Richardson lost his job, home, and custody of two children during his incarceration. The charges were dropped after his attorney showed proof he wasn’t in Florida. Yet his mug shot remains online, making it hard to move on.
Why These Mistakes Keep Happening
Both cases highlight a big problem with facial recognition technology. It often makes errors, especially with people of color. Tests show higher false match rates for Black people, women, and younger or older individuals. Low-quality images, like grainy surveillance video, make the software even less reliable.
Police say facial recognition is just one tool among many. But in these cases, it seemed to drive the entire investigation. Critical evidence that pointed away from the suspects was ignored or hidden. Judges signed arrest warrants without seeing the full picture.
These errors have real consequences. Innocent people lose their freedom, jobs, and homes. They face public shame from mug shots online. Families are torn apart. And police officers sometimes get promoted despite mishandling cases.
The American Civil Liberties Union and privacy advocates call for sweeping changes. They want police to stop relying on flawed technology without proper checks. They demand transparency and accountability in law enforcement’s use of AI.

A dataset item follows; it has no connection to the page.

Calculated properties

Crystal  Symmetry  Case  Functional  Result
indium gallium aluminum oxide InGaAl₂O₆  R3, no. 146  [112̄0] axis strained uniaxially by +3%  SevenNet-0+D3(BJ) (machine-learned potential)  ΔE vs. the undeformed cell 7.275 meV atom⁻¹; uniaxial stress (+ tensile, − compressive) 7.967 GPa
Cd₃MgS₃Se  P3m1, no. 156  -  DFT-PBE  calculated minimum direct band gap 0.996 eV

Technology can help solve crimes. But it must not replace good police work. Every arrest needs proper investigation beyond an algorithm’s guess. Human judgment and fairness must come first.
As more police departments adopt AI tools, these stories warn us. Without safeguards, technology can become a weapon against the innocent. The justice system must protect rights, not strip them based on a software match.
Based on
- Wrongful Arrest Exposes Failures in One of the Oldest Police Face-Recognition Tools in the US — wired.com
- Florida Man Sues Police Over Wrongful Arrest Due to False Facial Recognition Match | American Civil Liberties Union — aclu.org
- Black Man Exonerated After Being Jailed For Months Due To False AI Identification – Blavity — blavity.com
- Man wrongfully jailed; prosecutors cite facial recognition match before dropping case — yahoo.com
- AI Mistakenly Sends Grandma to Jail: The Dark Side of Facial Recognition (2026) — eamar.org















What do you think?
It is nice to know your opinion. Leave a comment.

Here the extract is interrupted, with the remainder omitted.